How to Procrastinate and Still Get Everything Done

Опубликовал Admin
24-09-2016, 11:10
The human race loves procrastinating. Though people view procrastinating as inefficient use of time, effective procrastination actually takes complex time management skills and can keep you from spending too much time on activities that don't add very much to your quality of life.


  1. Make a list. Think about what you have to do. Make a To Do list on your computer so you can see everything, rearrange items, put items into categories, and delete them when they're finished. With a written list, you won't forget anything (even if you don't ever actually do it all). Or you can make a mental list, but then you'll drive yourself crazy trying to remember everything in your head.
  2. Prioritize based on the date that by which each item must be completed. First priority goes to things that are a few hours away (e.g., a paper due at 8 am), last priority to things that are a week away. Factor in the amount of time necessary for each task (reading War and Peace vs. writing a 200-word reflection on your eating habits).
  3. If you don't have anything due in the next few hours, go have some fun. Recommended: surfing the internet, playing video games, doing art, dancing, going on adventures, television, cooking a gourmet meal, etc.
  4. If you do have something due in the next few hours, fear not. Simply get started ... sort of. If you have a paper to write, open up a word processing document and type your name and the date in the header and maybe the first line. An outline would be a good place to start if you're that type of person.
  5. Start something else. Open up a window of your favorite browser and start surfing. Great places: wikis, travel sites about secluded nations (e.g., Mongolia), blog sites, etc. If you're less internet inclined, T.V., music, video games, etc., are good things.
  6. Travel back and forth between the "productive" and the "fun". Get work done bit by bit instead of focusing exclusively on the required item. When you realize that you only have an hour or two left, buckle down a bit more and get more work done.
  7. At the last minute, finish up whatever you're supposed to be doing and finalize it (print it, clean it up, etc.).
  8. Turn it in! Show it off! ... Whatever it is!
  9. Take a brief nap because you probably didn't get any sleep. Set several alarms at 5-minute intervals and get up after about 2 of them have gone off. Make sure you actually get up, though.
  10. Repeat steps 4-9 as necessary.
  11. Go back to some fun stuff for a little while ... reanalyze your To Do list while you're at it.


  • Sleep on weekends.
  • Feel free to delete things from your To Do list if you know you're not going to do them or the time has passed.
  • Be ready to buckle down and do it all at the extreme last minute.
  • Multitask: eat meals while doing fun things and gradually getting work done.
  • When you finish something on your To Do list, just before you delete that item, reward yourself by whooping and hollering and generally celebrating what a productive person you are!
  • Condition yourself to being used to getting little sleep. Sleeping in blocks of 90 minutes seems to be fairly efficient.
  • Allow yourself to do fun things to distract yourself so that you're less stressed out about the whole ordeal for a while.
  • Start things ahead of time a little by, say, reading 20 pages of War and Peace ... that way you can say you started it early and you'll be proud of yourself and give more credence to your arguments for your work.
  • If you're in college, talk to your professors or Teaching Assistant. That will help them recognize you and they'll believe that you care more about your work.
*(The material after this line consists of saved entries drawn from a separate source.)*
Calculated properties

According to PBEsol, a neutral vacancy on the phosphorus sublattice (site 6 of 6) in monoclinic Al5GaP6 (space group #6) (vs. pure elements, 24 atoms/cell) has a defect formation energy of 3.91 eV.
At the r2SCAN+D3(BJ) level, a neutral indium-on-aluminum antisite in tetragonal Al2GaIn3P6 (space group #115) (vs. pure elements, 24 atoms/cell) (remark: doubtful: it includes the strain energy of another functional's geometry) shows a defect formation energy of 0.57 eV.
At the PBE level, a (11-20) film of SbAs (about 10 Å thick, with Sn for the outermost Sb) (remark: doubtful) shows a DOS within ~0.2 eV of EF of 0.470 states/eV per atom.
At the HSE06@PBE level, a neutral Al-on-Bi antisite in rhombohedral BiAlO3 (space group R3c) (40-atom cell) shows a theoretical maximum bandgap in the neighbourhood of the Fermi energy of 4.226 eV and a theoretical occupied-unoccupied gap of 4.226 eV.
At the PBEsol level, the (010) surface of CdZnSSe (space group Pmc21) (21.1 Å film) shows an EA of 4.41 eV.
According to PBE, triclinic Al2GaInSc8N12 (space group #2) has a heat of formation of -1.37 eV atom⁻¹.
At the vdW-DF2 level, a 2D sheet of Cr2I5Br (remark: doubtful) shows an EA of 4.35 eV.
At the LDA level, a (010) slab of orthorhombic hafnium oxide (space group #29) (5.0 Å thick film) shows a VBM depth below vacuum of 7.62 eV.
At the LDA level, a sheet of MgCdI4 (space group C2/m) (2 layers) shows an EA of 4.33 eV.
According to rVV10, bismuth at the germanium position (next to 1 S and 2 Se) in monoclinic SnGe3SSe3 (space group #6) (site fraction 1/12) has a theoretical maximum bandgap in the neighbourhood of the Fermi energy of 0.627 eV and a theoretical occupied-unoccupied gap of 0.000 eV.
According to PBE+D4, a sheet of Sb2Se2Te (space group R-3m) (1 layer) has a heat of formation of -0.12 eV atom⁻¹.
According to optB88-vdW, a (11-20) slab of rhombohedral MgPbSSe (space group #160) (6.0 Å thick film) has an EA of 3.84 eV.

Simulation summary

## half-Heusler LuNiSb in F-43m
AM05+U results
shear modulus (Hill average): 65.20 GPa
Young's modulus (Hill average): 162.5 GPa
elastic constant C11: 213.9 GPa
elastic constant C12: 52.93 GPa
elastic constant C44: 56.60 GPa
Poisson's ratio (Hill average): 0.246

## Ca2TiSe4 in Cmmm, no. 65
DFT-PBEsol results
shear modulus (Hill average): 25.57 GPa
Young's modulus (Hill average): 63.49 GPa
median energy of the optical transitions: 2.818 eV
Poisson's ratio (Hill average): 0.242
longitudinal speed of sound in a polycrystal: 4.342 km/s

## LaPtAl in C2/m, on the lattice of LaNiAl
MACE-MPA-0 (machine-learned potential) results
shear modulus (Hill average): 23.42 GPa
Young's modulus (Hill average): 65.54 GPa
Poisson's ratio (Hill average): 0.399
longitudinal speed of sound in a polycrystal: 3.843 km/s
transverse speed of sound in a polycrystal: 1.573 km/s
elastic Debye temperature: 191.8 K

## Co5Al in P4/mmm
PET-OMat-S (machine-learned potential) results
remark: doubtful: the cell is unstable against strain in DFT
shear modulus (Hill average): 54.26 GPa
Young's modulus (Hill average): 147.6 GPa
elastic constant C11: 184.7 GPa
elastic constant C12: 176.2 GPa
elastic constant C13: 157.4 GPa
elastic constant C33: 227.2 GPa

## CoPt3Fe12 in P4/mmm, no. 123
PET-OMat-S (machine-learned potential) results
shear modulus (Hill average): 55.99 GPa
Young's modulus (Hill average): 151.0 GPa
elastic constant C11: 265.0 GPa
elastic constant C12: 71.55 GPa
elastic constant C13: 158.6 GPa
elastic constant C33: 187.2 GPa

## CsVCl6 in F-43m, no. 216
PET-OMat-S (machine-learned potential) results
shear modulus (Hill average): 1.28 GPa
Young's modulus (Hill average): 3.51 GPa
elastic constant C11: 5.69 GPa
elastic constant C12: 4.11 GPa
elastic constant C44: 1.76 GPa
Poisson's ratio (Hill average): 0.374

## Zr8Co4SnSb3 in Cm, no. 8
PET-OMat-S (machine-learned potential) results
shear modulus (Hill average): 54.47 GPa
Young's modulus (Hill average): 140.7 GPa
Poisson's ratio (Hill average): 0.291
longitudinal speed of sound in a polycrystal: 4.950 km/s
transverse speed of sound in a polycrystal: 2.687 km/s
elastic Debye temperature: 329.2 K

## HfTa2AlC3 in R3m, no. 160
PET-OMat-S (machine-learned potential) results
shear modulus (Hill average): 88.99 GPa
Young's modulus (Hill average): 232.2 GPa
elastic constant C11: 423.8 GPa
elastic constant C12: 129.0 GPa
elastic constant C13: 106.1 GPa
elastic constant C33: 288.1 GPa

## Hg2Mg3S4Se in R3m, no. 160
SevenNet-0 (machine-learned potential) results
shear modulus (Hill average): 14.30 GPa
Young's modulus (Hill average): 39.05 GPa
elastic constant C11: 72.45 GPa
elastic constant C12: 38.84 GPa
elastic constant C13: 32.37 GPa
elastic constant C33: 83.68 GPa

## Mg4CrSTe4 in I-4
PET-OMat-S (machine-learned potential) results
remark: doubtful: it relaxed to a cell whose proportions differ from the given one's by over 8%
shear modulus (Hill average): 8.05 GPa
Young's modulus (Hill average): 22.55 GPa
elastic constant C11: 45.00 GPa
elastic constant C12: 33.69 GPa
elastic constant C13: 35.70 GPa
elastic constant C33: 43.01 GPa

## Cs4K2SbP in P-6m2
PET-MAD-S 1.6 (machine-learned potential) results
shear modulus (Hill average): 6.16 GPa
Young's modulus (Hill average): 15.75 GPa
elastic constant C11: 20.60 GPa
elastic constant C12: 9.78 GPa
elastic constant C13: 6.48 GPa
elastic constant C33: 19.96 GPa

## CdCu2I4 in I-42m, no. 121
MACE-MPA-0+D3(BJ) (machine-learned potential) results
shear modulus (Hill average): 9.06 GPa
Young's modulus (Hill average): 23.95 GPa
elastic constant C11: 29.99 GPa
elastic constant C12: 21.59 GPa
elastic constant C13: 18.16 GPa
elastic constant C33: 26.27 GPa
crystal  symmetry  case  theory  remark  result  measured
(100)-oriented Zn$_{2}$Ag$_{2}$Sr surface  P4/nmm  thickness t = 4.5 Å  GGA-PBEsol  -  surface energy 0.8 J/m²  -
Na$_{5}$HF$_{4}$  C2/m  -  r²SCAN  doubtful  hole mass (harmonic mean over directions) 3.243 m_e  -
SnAu$_{3}$La$_{3}$Mg$_{2}$  Amm2  -  HSE  -  density of states within about 0.2 eV of the Fermi level 0.501 states/eV per atom  -
In$_{5}$CuS$_{4}$Se$_{4}$  P$\bar{4}$2m  neutral S-on-Se antisite defect (S$_{\mathrm{Se}}$), cell size N$_{atoms}$ = 28  r2SCANh  -  theoretical widest gap near the Fermi level 1.246 eV; theoretical gap between filled and empty levels 1.246 eV  In5CuS4Se4 (phase not stated): band gap = 1.3 eV (film, spray pyrolysis)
[r2SCAN+U] thallium zinc chromium fluoride Tl₃Zn₂CrF₉ (C2/m): magnetization M = 0.27 μB per atom
[DFT-r2SCAN] titanium manganese silicide Ti₃Mn₄Si₄ (Immm): magnetization M = 0.00 μB per atom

First-principles data

When hexagonal ordered Na1.5Li1.5Sb (space group #187) is calculated with BLYP+D3(BJ) (remark: doubtful: the cell and its end members may not have kept one structure), the enthalpy of mixing ΔH_mix from the P63/mmc end members Na3Sb and Li3Sb is 72.46 meV per atom.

{"formula": "substitutional N at the O site in amorphous InGaZnO₄ quenched at 270 K/ps", "case": "O site with Zn–O = 1.93 Å and In–O = 2.06, 2.13 Å before defect formation", "xc": "HSE06 (relaxed in HSE06)", "remark": "a learned potential made the glass; not checked against measurements, and a related check on crystals missed; one site in one model; includes a lasting rearrangement of the glass", "effective electron–electron correlation energy U [eV]": 1.02}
{"compound": "ordered GeS0.25Se0.5Te0.25", "space_group": "#6", "method": "LDA", "remark": "doubtful", "electron effective mass [mₑ]": 0.21}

First-principles data

Compound & Symmetry & Functional & Remark & Result \\
\hline
Zn2WMoN4 & P-6m2 & r2SCAN meta-GGA & signs depend on the cell's orientation & piezoelectric constant d22 0.9 pC/N \\
tetragonal Ga4 Ge1 Sb2 Te1 & I$\bar{4}$2m & r2SCAN+rVV10 and r2SCAN & signs depend on the cell's orientation & piezoelectric constant d14 6.5 pC/N; piezoelectric constant d36 7.0 pC/N \\
triclinic La1 N3 V1 & P1 & r2SCAN meta-GGA & signs depend on the cell's orientation & piezoelectric constant d21 -2.9 pC/N; piezoelectric constant d22 17.6 pC/N; piezoelectric constant d23 0.9 pC/N; piezoelectric constant d24 -24.2 pC/N; piezoelectric constant d25 -4.8 pC/N; piezoelectric constant d26 -9.1 pC/N \\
{"formula": "tetragonal NiHf4Si", "sg": "P4/mcc", "xc": "DFT-r2SCAN", "cell parameter a [Å]": 6.477, "cell length c [Å]": 5.210, "mass density [g/cm3]": 12.17, "⟨dNN⟩ [Å]": 2.686, "shortest interatomic distance [Å]": 2.605}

Computed values

Task: estimate the PBEsol result for YNiAlGa [#36].
Answer: density of states within about 0.2 eV of the Fermi energy 0.434 states/eV per atom, G_VRH 56.65 GPa, VRH Young's modulus 142.9 GPa, Voigt-Reuss-Hill Poisson ratio ν_VRH 0.261, longitudinal sound velocity v_l (polycrystalline) 5.421 km s⁻¹ and transverse elastic wave velocity in the polycrystal 3.083 km s⁻¹

Task: estimate the LDA result for Cu6Pb [R-3m].
Answer: density of states within about 0.2 eV of the Fermi energy 0.284 states/eV per atom

Q: What does r²SCAN-L give for Fe3Pt2Ni [#12] (P = 9 GPa)?
A: The density of states within about 0.2 eV of the Fermi energy is 0.582 states/eV per atom, the spin polarization ratio near the Fermi energy is -52.78 % and the maximum local spin moment is 2.825 Bohr magnetons.

Q: What does MVS give for WMoPd4 [P4/mmm] (+3% shear strain between [001] and [110])?
A: The density of states within about 0.2 eV of the Fermi energy is 0.719 states/eV per atom.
Calculated properties

GeN8Sn3Zn4 (space group P1, no. 1) by HSE06 => theoretical smallest direct gap 1.775 eV
AlIn4P5 (space group I-4m2, no. 119) by GFN1-xTB (tight binding) => elastic constant C44 34.31 GPa, Poisson's ratio (Hill average) 0.330, Vickers hardness (empirical estimate) 4.013 GPa, longitudinal speed of sound in a polycrystal 4.996 km/s, transverse speed of sound in a polycrystal 2.517 km/s, elastic Debye temperature 285.9 K
IrNiCuAl3 (space group P4mm) by r2SCAN => lattice constant a 2.944 Å, lattice constant c 8.784 Å, density 8.622 g/cm³, mean distance to the nearest neighbour 2.529 Å
MgBeSe2 (space group P-4m2) by r2SCAN => shear modulus (Hill average) 28.88 GPa, Young's modulus (Hill average) 75.19 GPa, highest zone-centre vibration of the computed cell 507.6 cm⁻¹, Poisson's ratio (Hill average) 0.302, longitudinal speed of sound in a polycrystal 5.243 km/s, transverse speed of sound in a polycrystal 2.793 km/s
AlAs2Ga3Sb2 (space group P3m1, no. 156), -3% biaxial strain in the (11-20) plane, other dimensions held by PBEsol => energy relative to the unstrained cell 21.92 meV/atom, mean in-plane stress, positive in tension -4.896 GPa
CdHg4Se3Te2 (space group Imm2, no. 44), +1.6% biaxial strain in the (001) plane, other dimensions held by Stillinger-Weber (force field) => lowest optical phonon at the zone centre (negative if imaginary) 33.87 cm⁻¹
CoNiW2As4 (space group P-3m1) by rMS-RPBEl => density of states within about 0.2 eV of the Fermi level 0.342 states/eV per atom
AgCu2Mg3 (space group P4/mmm, no. 123) by SOGGA11 => density of states within about 0.2 eV of the Fermi level 0.323 states/eV per atom
LiBeAs (space group P4/nmm), +1.5% biaxial strain in the (100) plane by GW (G0W0@PBE) => theoretical smallest direct gap 1.870 eV
beta-Al2O5Ti (space group Cmcm, no. 63), +1.5% biaxial strain in the (100) plane by PET-MAD-S 1.6 (machine-learned potential) => volume 10.3 Å³ per atom
IrRuSe6Sr (space group P312, no. 149) by PBEsol => formation energy -0.48 eV per atom
As4B3In4Sb3 (space group R3m, no. 160) by PBEsol (remark: without LO-TO splitting) => highest zone-center phonon frequency 613 cm⁻¹
α-MgH2 (space group P42/mnm) by r2SCAN (remark: doubtful) => mean linear thermal expansion coefficient at 300 K 4.970 10⁻⁶/K, thermal expansion coefficient across the c axis at 300 K 3.771 10⁻⁶/K, thermal expansion coefficient along the c axis at 300 K 7.367 10⁻⁶/K, mean Grüneisen parameter at 300 K 0.415
InPd2Y (space group P63/mmc, no. 194), at 9 GPa by LDA => density of states within about 0.2 eV of the Fermi level 0.558 states/eV per atom
ORb2Se2Zn2 (space group C2/m, no. 12), +2% uniaxial strain along [100] by TASK => theoretical smallest direct gap 3.748 eV
AlGeK (space group P-6m2, no. 187) by PBEsol => formation energy -0.13 eV per atom
InSbS3 (space group C2/m), +1% biaxial strain in the (100) plane by HSE06+D3(BJ) => theoretical smallest direct gap 1.811 eV, energy relative to the unstrained cell 1.715 meV/atom, mean in-plane stress, positive in tension 1.171 GPa
NiPdSn (space group I4/mmm, no. 139) by LDA => formation energy -0.31 eV per atom
CaMg5P4 (space group P-3m1), +2.4% biaxial strain in the (0001) plane, other dimensions held by HSE06 => theoretical band gap 1.81 eV
lonsdaleite (C) (space group P63/mmc) by HSEsol => theoretical smallest direct gap 6.281 eV [experiment: C (diamond, Fd-3m): smallest direct gap = 7.02 eV (single crystal, 295 K, reflectance)]
LaO9Sc5 (space group Cm, no. 8), -0.8% uniaxial strain along [010] by HSE06 => theoretical smallest direct gap 4.943 eV
Rb2TiBr4I2 (space group C2/m) by HSE06 (remark: doubtful) => hole mass (harmonic mean over directions) 1.954 m_e
Al4CoPt2 (space group R-3m, no. 166) by vdW-DF3-opt1 => density of states within about 0.2 eV of the Fermi level 0.199 states/eV per atom
AsGa3InSb3 (space group P3m1, no. 156) by LDA => theoretical band gap 0.00 eV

The 237Np Mössbauer effect in Li5NpN4 (space group Immm) was studied in r²SCAN, where its δ(Np) relative to NpAl2 equals -67 mm/s.

Li3PoO3(OH) (space group P21/m) was studied in r2SCAN+rVV10, where its hole effective mass mh* normal to the (001) plane equals 1.3 m_e, its hole effective mass along the a axis equals 3.9 m_e and its m*h,b equals 4.2 m_e.

ordered Sc1.5In0.5N (space group P63/mmc) was studied in r²SCAN, where its unscreened Drude ħω_p equals 4.12 eV, its minimum unscreened plasma energy over polarizations equals 1.19 eV, its position of the lowest plasmon resonance equals 13.13 eV, its localised surface plasmon Q factor (−ε1/ε2) for 633 nm light equals 0.06, its solar absorptance of an opaque sample equals 49 % and its daylight transmittance of a 10 nm film equals 39 %.

LaIr4Si2 (space group P42/mnm) was studied in r²SCAN, where its unscreened Drude ħω_p equals 3.59 eV, its minimum unscreened plasma energy over polarizations equals 2.90 eV, its position of the lowest plasmon resonance equals 16.24 eV, its solar absorptance of an opaque sample equals 46 %, its daylight transmittance of a 10 nm film equals 17 % and its width of the energy range where the principal components of Re ε differ in sign equals 0.00 eV.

  • Don't lose too much sleep. Lack of sleep can impair your ability to do many things, for example, drive a car, hold a decent conversation, think logically, and even use a pencil. It also hurts your immune system.
  • Be careful with caffeine. Don't become too dependent, and make sure you don't overdose, because that could put a hamper in your procrastination.
  • Not everything that is urgent is important. Maybe you have a coupon for $2 off a case of soda at the grocery store, but it expires tomorrow (urgent). Don't take valuable time away from things that are more important just because something relatively unimportant has a deadline. You can just decide that the urgent-but-not-important item isn't worth doing after all. Or you can make the unimportant-but-fun thing a break in the drudgery.
  • Sleeping primarily on the weekends will kill your social life.